And yet, the presumption of their innocence, their delicacy, their forced supplication, persists.

Colonialism is not only land theft, but the theft of history. It is rewritten, taught, repeated, even made into art. It is the disfigurement of story, creating something new in its place. And so the story of white womanhood was created, the ideology of it. The innocence of white womanhood now a central tenet of white patriarchal supremacy and its favourite pastime - colonialism. The story of white women (as opposed to their history) one of innocence, and the protection that lies in the proximity of power.

 

In 2026, neo-colonialism continues to be an internet trend. Skinny culture is back, trad-wife content continues to boom and women keep posting about not wanting to work/ wanting to live on a farm and do nothing (they’ve clearly never been on a farm before). This is the same narrative of white womanhood in a hand-dyed maxi-skirt. The only way to do no labour is if others are doing it for you. The only way to have a farm/homestead is to occupy stolen land. The only way to adhere to extremely specific white beauty standard is to be that, or die trying. The violence of white womanhood persists, takes aim and calls itself “divine feminine”.

In this narrative women are still inherently weaker, still the ‘fairer sex’.

In this narrative women are ultimately yoked to the success of the colonial project at hand.

In this narrative women can be protected only insofar as they remain under the patriarchal tree.

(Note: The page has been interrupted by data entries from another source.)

Simulation summary

TaVO4 in I41md, No. 109; DFT-r2SCAN; theoretical density: 7.41 g/cm3; E_hull (compound itself excluded from the hull): -38 meV atom⁻¹; atomisation energy per atom: 6.92 eV atom⁻¹
Ba(N3)Cl in P21/m, No. 11; DFT-r2SCAN; theoretical density: 3.67 g/cm3; E_hull (compound itself excluded from the hull): 9 meV atom⁻¹; atomisation energy per atom: 4.61 eV atom⁻¹
Li2Cr2(PO4)3 in P-1, No. 2; r2SCAN+rVV10; theoretical density: 3.15 g/cm3; E_hull (compound itself excluded from the hull): 30 meV atom⁻¹; atomisation energy per atom: 5.36 eV atom⁻¹
Ba3Sn2 in I4/mmm, No. 139; r2SCAN+rVV10; theoretical density: 5.11 g/cm3; E_hull (compound itself excluded from the hull): 227 meV atom⁻¹; atomisation energy per atom: 3.33 eV atom⁻¹; total DOS at the Fermi energy: 0.51 per eV per atom
Tl3BiTe in P21/m; DFT-r2SCAN; theoretical density: 8.86 g/cm3; E_hull (compound itself excluded from the hull): 24 meV atom⁻¹; atomisation energy per atom: 2.36 eV atom⁻¹; total DOS at the Fermi energy: 0.04 per eV per atom
HfTi3N2 in Amm2, No. 38; DFT-r2SCAN; theoretical density: 7.42 g/cm3; E_hull (compound itself excluded from the hull): 29 meV atom⁻¹; atomisation energy per atom: 6.41 eV atom⁻¹; total DOS at the Fermi energy: 0.45 per eV per atom
LiCd2InS4 in Cm, No. 8; r2SCAN+rVV10; theoretical density: 4.14 g/cm3; E_hull (compound itself excluded from the hull): 21 meV atom⁻¹; atomisation energy per atom: 3.33 eV atom⁻¹
MoZn3 in I4/mmm, No. 139; DFT-r2SCAN; theoretical density: 8.46 g/cm3; E_hull (compound itself excluded from the hull): 271 meV atom⁻¹; atomisation energy per atom: 2.32 eV atom⁻¹; total DOS at the Fermi energy: 0.47 per eV per atom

Formula	Symmetry	System	Functional	Remark	³³S hfcc a_iso [MHz]	³³S axial hyperfine coupling constant b (where A∥ = a + 2b) [MHz]
diamond cubic Si	Fd-3m	sulfur on a lattice site adjacent to an interstitial chlorine atom, charge 0, spin 1/2, about Cs symmetry, nucleus: S with 2 Si at 2.18 Å, part of the defect, 3.28 Å from the atom with the most spin	r²SCAN on HSE06 geometries	the isotropic part lacks core polarization	23.3	0.94
ZnGaInO4	P2/m	sulfur-on-oxygen substitution, Ga and Zn ordered in rows, charge +3, spin 1/2, on the O site with 3 In and 1 Zn at a mean 2.12 Å, about C1 symmetry, nucleus: S with 1 O at 1.63 Å, 1 Zn at 2.37 Å and 1 In at 2.49 Å, part of the defect and with the most spin	PBEsol on HSE06 geometries	this charge is never the stable one; the isotropic part lacks core polarization	60.3	48.6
An H atom (neighbours In at 2.05 Å (which has 6 O), In at 2.19 Å (5 O); nearest O at 1.81 and 2.40 Å) at an O vacancy holding two H (charge +1; as two H on metals; the missing O was bonded to 1 In and 2 Ga; nearest metals Ga at 1.8 Å, In at 2.4 Å, In at 3.1 Å, Ga at 3.3 Å and Ga at 3.4 Å) in a-In-Ga-O (cation ratio In:Ga = 1:2) was studied in HSE06 on r²SCAN geometries (remark: a learned potential made the glass; this form is never the stable one in HSE06), where its net s spin on the atom (in its PAW sphere) equals 0.198 electrons.

Interstitial O paired with Ti substituting for Cu in Cu (space group Fm-3m) (108-site supercell, 1.81 Å apart, sharing 3 host neighbours, O beside 3 Cu) was studied in r²SCAN (remark: not checked against measurements), where its binding energy (positive if they attract) equals 1.056 eV.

DFT results

- monoclinic Si2GeO6 in C2: HSE06@PBE calculated Eg 6.7 eV
- tetragonal AgO4I(100) surface in I-42m, 5.2 Å thick film: HSE06 E_vac − E_VBM 8.0 eV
Computed values

Compound, Space group, Method, Result
K₂CdSb(SH)S₃, "P1̄, no. 2", r2SCAN+rVV10, V_zz(Cd) 5.06 ×10²¹ V/m²; (V_xx − V_yy)/V_zz at the Cd site 0.39; V_zz(Sb) -27.8 ×10²¹ V/m²; (V_xx − V_yy)/V_zz at the Sb site 0.04; magnitude of the Sb quadrupole coupling constant 366 MHz; highest pure quadrupole resonance frequency of antimony 110 MHz
YSc₃Rh₄, "R3̄m, no. 166", r2SCAN, V_zz(Y) 0.41 ×10²¹ V/m²; (V_xx − V_yy)/V_zz at the Y site 0.00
Simulation summary

PSb (space group R3m) by r2SCAN+D4 -> theoretical electronic band gap 0.00 eV
CsF<sub>7</sub>Sb<sub>2</sub> (space group C2/c) by an optimally tuned hybrid with spin-orbit coupling -> theoretical electronic band gap 7.46 eV
Ag2ZnSiO4 (space group Pc) by HSE06 -> theoretical electronic band gap 2.24 eV
CaCrO<sub>4</sub>Pr (space group Cmc2<sub>1</sub>) by r2SCAN+U (remark: 4f levels left out) -> theoretical electronic band gap 3.00 eV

Calculated properties

We ran PBEsol on a (100)-oriented Ta$_{3}$WMo$_{2}$ surface in Cmmm (6.9 Å thick film) (remark: doubtful) and found that its density of states within about 0.2 eV of the Fermi level is 1.125 states/eV per atom.

We ran vdW-DF-cx on a (010)-oriented Ba$_{2}$CoN$_{2}$ surface in C2/m (8.4 Å thick film) and found that its density of states within about 0.2 eV of the Fermi level is 0.630 states/eV per atom, its spin polarisation near the Fermi level is -21.87 % and its largest spin moment on one atom is 0.833 μB.

When a (100)-oriented LaPtGa$_{2}$Al surface in Imm2 (4.3 Å thick film) is calculated with HSE06, the density of states within about 0.2 eV of the Fermi level is 0.744 states/eV per atom.

When MgScNi in P4/mmm is calculated with r2SCAN, the density of states within about 0.2 eV of the Fermi level is 0.646 states/eV per atom.

When a (110)-oriented Sc$_{4}$Ru$_{3}$Si surface in P4/mmm (9.1 Å thick film) is calculated with r2SCAN+SOC, the density of states within about 0.2 eV of the Fermi level is 0.754 states/eV per atom.

We ran PBEsol on TaSi in P2$_{1}$3 and found that its density of states within about 0.2 eV of the Fermi level is 0.330 states/eV per atom.

When Ca2Ag3In2 in C2/m is calculated with PBEsol, the density of states within about 0.2 eV of the Fermi level is 0.519 states/eV per atom.

When the (010) surface of Mn2PAs in Pmn21 (10.6 Å film) is calculated with r2SCAN, the density of states within about 0.2 eV of the Fermi level is 0.460 states/eV per atom, the spin polarisation near the Fermi level is -24.83 % and the largest spin moment on one atom is 3.126 μB.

DFT results

crystal  symmetry  system  expt.  functional  remark  result
FeCo2Ni2  -  (100) film, about 11 Å thick (on the ordered crystal's own axes), with Cu for the outermost Co  -  PBEsol  -  work function φ 4.89 eV
Cs2LiInCl6  Fm-3m  neutral Cs vacancy defect, 30-atom simulation cell  -  PBEsol  -  average outward movement of the atoms coordinating the defect site 0.034 angstrom; greatest distance moved by any host atom 0.130 angstrom
1T-HfSe2  -  freestanding sheet, 1-layer  bulk HfSe2 (CdI2 type, P-3m1): band gap = 1.13 eV (indirect, optical absorption)  PBE0@PBE  -  calculated electronic band gap 1.97 eV
(101) NaGaSe2 surface  I4/mcm  slab thickness = 4.9 Å  -  PBE0@PBE  -  calculated electronic band gap 3.44 eV
Cd3Zn3S5Te  P3m1  Cu-on-Zn substitution (site 1 of 3), substitution level 1/9  -  r2SCAN  doubtful: it includes the strain energy of another functional's geometry  ΔE_sub 1.76 eV
CdI2-type SnSe2  -  freestanding sheet, 4L  bulk SnSe2 (CdI2 type, P-3m1): smallest direct gap = 1.62 eV (single crystal, 300 K, forbidden direct transitions, optical absorption edge)  LDA  -  calculated minimum direct band gap 0.864 eV
Al3InN4  Cm  -  -  r2SCAN  -  mean atomic volume 11.6 Å3/atom
Ta3Mo2  Fmmm  -  -  BLYP  -  calculated electronic band gap 0.00 eV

TPSS gives YNiP (P63/mmc) a formation energy of -1.24 eV/atom. optB86b-vdW gives tetragonal SnLaAg (No. 129) a formation energy of -0.64 eV/atom. rMS-RPBEl gives cubic nickel germanide (No. 198) a formation energy of -0.23 eV/atom. PET-OMAD-S (machine-learned potential) gives tetragonal AgRuMo (No. 107) a formation energy of 0.35 eV/atom. TM predicts that rhombohedral HfScP2 (No. 166) has a formation energy of -1.46 eV/atom. SevenNet-l3i5 (machine-learned potential) gives tetragonal VMgGe (No. 129) a formation energy of -0.20 eV/atom. r²SCAN gives TaNbTe2 (P-62m) a formation energy of -0.01 eV/atom. r2SCAN+SOC gives rhombohedral GaZnPdBa (No. 160) a formation energy of -0.54 eV/atom. r2SCAN+D3(BJ)-ATM gives orthorhombic RhIr2ScB2 (No. 65) a formation energy of -0.70 eV/atom. HSE06 gives tetragonal NiLiBr4 (No. 82) (remark: not the ground state) a formation energy of -0.91 eV/atom. MACE-MPA-0 (machine-learned potential) gives tetragonal GaZn2Ag4Mg (No. 123) (remark: doubtful: it relaxed to a cell whose proportions differ from the given one's by over 8%) a formation energy of -0.09 eV/atom. LDA gives Ga2AlBP4 (P3m1) a formation energy of -0.26 eV/atom.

The safety of supplication.  

The rise of white supremacist fascism and the resurgence of these narratives is interlinked. These are internet trends for white women, new laws “protecting” white women, actions aimed at glorifying a specific, and demonizing all those that are other. This narrative re-colonizes, and it as dangerous as it is deliberate. Decolonization is an active process, as colonization is an active process. It is a constant unpicking of a narrative, and a divestment from it. White womanhood is an ideological construct, and a colonial project. It is structured, has rules, and has consequences for breaking them. But, as something that was built, it can also be destroyed. As an institution, it can be dismantled. And as we break it, we are one step closer to being free.